Top of TEXT FOR ANALYSIS
That’s one thing, if Ethereum succeeds, which has significantly, and I believe it will continue to succeed significantly, ENS will just continue to succeed, and ENS is connected to Ethereum, chain link, all of web3, and it is an independent web3 protocol. Yes, it is tied to Ethereum but it is blockchain agnostic and it is cross-blockchain compatible, so to think about ENS’ names as their domain names when they are really so much more, the fact that it can do what a web2 domain name does is not a majority of the pie graph of what an ENS name can do.
00:12:00:
And then the second thing that I think people are undervaluing with ENS names is that your ENS name is freedom of life and proof of life. Proof and freedom of identity, freedom to own your own name, to let people know where to find you. Your freedom to be able to receive payment. It is your right to live and exist because a lot of people are denied existence and visibility. They are marginalized, sometimes on purpose, sometimes it happens in America, most of the time outside of America, and I think it is really powerful that anyone can have their ENS name, or be on the blockchain and mint their own NFTs, and create their own economy as in the economy of one is connected to the rest of the blockchain. In the WEB3 world you don’t need to go to GoDaddy or PayPal or centralized hosting and risk that, because we have ENS and NFTs, and we have decentralized blockchain rails. You know we are human beings, we have a habit of naming things and clasafying things, it’s just easier to have humanity when you can be an ENS name instead of a (0x) address.
Bottom of TEXT FOR ANALYSIS
> WHAT YOU WILL DO
List all the things to which ENS "is connected" according to the first paragraph of the passage on ENS names.
Top of DATASET CONTENT
Calculated properties

Within DFT-PBEsol, the ScHf$_2$Ni$_9$(02$\bar{2}$1) surface (R$\bar{3}$m, no. 166) (no spin) is found to have a vacuum work function of 4.43 eV.
Within r2SCAN+rVV10, the Li$_4$Pm$_2$TlIn(110) surface (P4/mmm, no. 123) is found to have a vacuum work function of 3.06 eV.
the Co$_5$Al$_4$Si(001) surface (P4/mmm, no. 123) was studied in DFT (r2SCAN), where its vacuum work function equals 4.71 eV.
Within DFT (r2SCAN), the Ni$_2$VGa(111) surface (Fm$\bar{3}$m, no. 225) (no spin) is found to have a vacuum work function of 4.83 eV.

| compound | space group | system | method | remark | result |
|---|---|---|---|---|---|
| CdHgZn2Te4 | R3m | +0.75% (0001) biaxial strain | PET-OMAD-S (machine-learned potential) | - | E(ε) − E(0) 0.867 meV/atom; mean biaxial stress (tension positive) 0.571 GPa |
| Al3P2As | P3m1 | uniaxial [0001] strain of +1.5%, laterally clamped | DFT (LDA) | - | E(ε) − E(0) 2.372 meV/atom; applied uniaxial stress (σ > 0 for tension) 2.422 GPa |
| BaSrHf2O6 | P4/mmm | uniaxial [110] strain of +2%, laterally clamped | DFT-PBE | - | E(ε) − E(0) 4.794 meV/atom; applied uniaxial stress (σ > 0 for tension) 5.426 GPa |
| MgCdPb2O4 | I4mm | (001) plane strained biaxially by +1.6%, remaining dimensions unchanged | rVV10 | - | E(ε) − E(0) 4.402 meV/atom; mean biaxial stress (tension positive) 2.331 GPa |
| beta-Cu2HgI4 | - | uniaxial strain ∥ [110]: -2.4% | PET-MAD-S 1.6+D3(BJ) (machine-learned potential) | - | E(ε) − E(0) 2.012 meV/atom; applied uniaxial stress (σ > 0 for tension) -0.845 GPa |
| Na3PaF8 | I4/mmm | +2.4% uniaxial strain along [001], other dimensions held | DFT-r2SCAN | - | E(ε) − E(0) 2.318 meV/atom; applied uniaxial stress (σ > 0 for tension) 2.276 GPa |
| ordered Hf0.25Ti0.75Si | Pm | -0.75% (001) biaxial strain | PET-OMAD-S (machine-learned potential) | - | E(ε) − E(0) 1.433 meV/atom; mean biaxial stress (tension positive) -2.037 GPa |
| SnSiO4 | Pmn21 | +1.5% biaxial strain in the (100) plane | DFT (LDA) | - | E(ε) − E(0) 5.509 meV/atom; mean biaxial stress (tension positive) 5.799 GPa |
| ordered Ga0.25In0.75N | P3m1 | sheared by +5.4% between the [11-20] and [0001] axes | PBE+SOC | - | E(ε) − E(0) 6.423 meV/atom; shear stress component 2.488 GPa |
| Sr2TiSnO6 | Fm-3m | +1% (001) biaxial strain | rigid-ion Morse (force field) | - | E(ε) − E(0) 2.174 meV/atom; mean biaxial stress (tension positive) 2.685 GPa |
| YF3 | Pnma | (001) plane strained biaxially by +4.5%, remaining dimensions unchanged | DFT-PBE | - | E(ε) − E(0) 33.94 meV/atom; mean biaxial stress (tension positive) 8.431 GPa |
| In3NAs2 | Imm2 | +2% (001) biaxial strain | WC | - | E(ε) − E(0) 4.531 meV/atom; mean biaxial stress (tension positive) 1.506 GPa |
| CoV2Se4 | C2/m | uniaxial [100] strain of +2%, laterally clamped | PET-OMAD-S (machine-learned potential) | - | E(ε) − E(0) 3.578 meV/atom; applied uniaxial stress (σ > 0 for tension) 3.464 GPa |
| In2Te3 | Imm2 | uniaxial strain ∥ [001]: +3% | DFT-PBE | - | E(ε) − E(0) 1.764 meV/atom; applied uniaxial stress (σ > 0 for tension) 0.495 GPa |
| Cs2HfCl6 | Fm-3m | +3% (110) biaxial strain | PET-OMat-S+D3(BJ) (machine-learned potential) | - | E(ε) − E(0) 3.543 meV/atom; mean biaxial stress (tension positive) 0.587 GPa |
| CsSnClI2 | Pmmm | +0.5% (001) biaxial strain | DFT-PBEsol | - | E(ε) − E(0) 0.168 meV/atom; mean biaxial stress (tension positive) 0.193 GPa |
| wurtzite CuI | P63mc | +3% uniaxial strain along [0001] | AM05 | - | E(ε) − E(0) 4.511 meV/atom |
| MgHfTiO5 | Amm2 | uniaxial strain ∥ [001]: -2.4% | SevenNet-0 (machine-learned potential) | - | E(ε) − E(0) 4.145 meV/atom; applied uniaxial stress (σ > 0 for tension) -4.327 GPa |
| WS2 | P63/mmc | (0001) plane strained biaxially by +1%, remaining dimensions unchanged | PBE+D3(BJ) | - | E(ε) − E(0) 3.086 meV/atom; mean biaxial stress (tension positive) 2.945 GPa |
| PrAlSn | I41md | +3% (001) biaxial strain | SevenNet-0 (machine-learned potential) | - | E(ε) − E(0) 8.485 meV/atom; mean biaxial stress (tension positive) 1.735 GPa |
| LaYAl2O6 | P4/mmm | -1.5% (001) biaxial strain | PW91 | - | E(ε) − E(0) 6.443 meV/atom; mean biaxial stress (tension positive) -6.316 GPa |
| InGaP2 | Cm | +1% biaxial strain in the (001) plane | PET-OMat-S (machine-learned potential) | - | E(ε) − E(0) 1.773 meV/atom; mean biaxial stress (tension positive) 1.187 GPa |
| WMoS4 | P-6m2 | +2% uniaxial strain along [1-100] | GFN1-xTB (tight binding) | doubtful: it relaxed to a cell whose proportions differ from the given one's by over 8% | E(ε) − E(0) 3.447 meV/atom; applied uniaxial stress (σ > 0 for tension) 3.139 GPa |
| HfZrTiGeO8 | I-4 | uniaxial strain ∥ [001]: -0.75% | PET-MAD-S 1.6 (machine-learned potential) | - | E(ε) − E(0) 0.482 meV/atom; applied uniaxial stress (σ > 0 for tension) -2.072 GPa |
| ordered Zr0.5Ti0.5I4 | C2 | -1.5% (100) biaxial strain | DFT (LDA) | - | E(ε) − E(0) 2.398 meV/atom; mean biaxial stress (tension positive) -0.675 GPa |
| K3NaCr2O8 | P-3m1 | +1% biaxial strain in the (10-10) plane | DFT-PBEsol | - | E(ε) − E(0) 0.421 meV/atom; mean biaxial stress (tension positive) 0.626 GPa |
| TaNbC | P3m1 | +3% biaxial strain in the (11-20) plane | DFT-r2SCAN | doubtful: it includes the strain energy of another functional's geometry | E(ε) − E(0) 21.61 meV/atom |
| ordered CsCl0.5Br0.5 | C2/m | +0.8% (001) biaxial strain | PET-OMat-S (machine-learned potential) | - | E(ε) − E(0) 0.380 meV/atom; mean biaxial stress (tension positive) 0.160 GPa |
| δ′-NbN | P63/mmc | -0.8% uniaxial strain along [1-100] | MACE-MPA-0 (machine-learned potential) | - | E(ε) − E(0) 0.936 meV/atom; applied uniaxial stress (σ > 0 for tension) -3.469 GPa |
| MnCoNi | P3m1 | (0001) plane strained biaxially by +3%, remaining dimensions unchanged | MACE-MPA-0 (machine-learned potential) | - | E(ε) − E(0) 17.88 meV/atom; mean biaxial stress (tension positive) 7.580 GPa |
| ScPb2SbO6 | Imm2 | -0.8% (100) biaxial strain | PET-MAD-S 1.6 (machine-learned potential) | - | E(ε) − E(0) 1.292 meV/atom; mean biaxial stress (tension positive) -1.942 GPa |
| HfTa2Si6 | C222 | +1.6% (010) biaxial strain | PET-OMat-S (machine-learned potential) | - | E(ε) − E(0) 9.158 meV/atom; mean biaxial stress (tension positive) 5.884 GPa |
Bottom of DATASET CONTENT
> OUTPUT FOR THIS TASK
- Ethereum
- chain link
- all of web3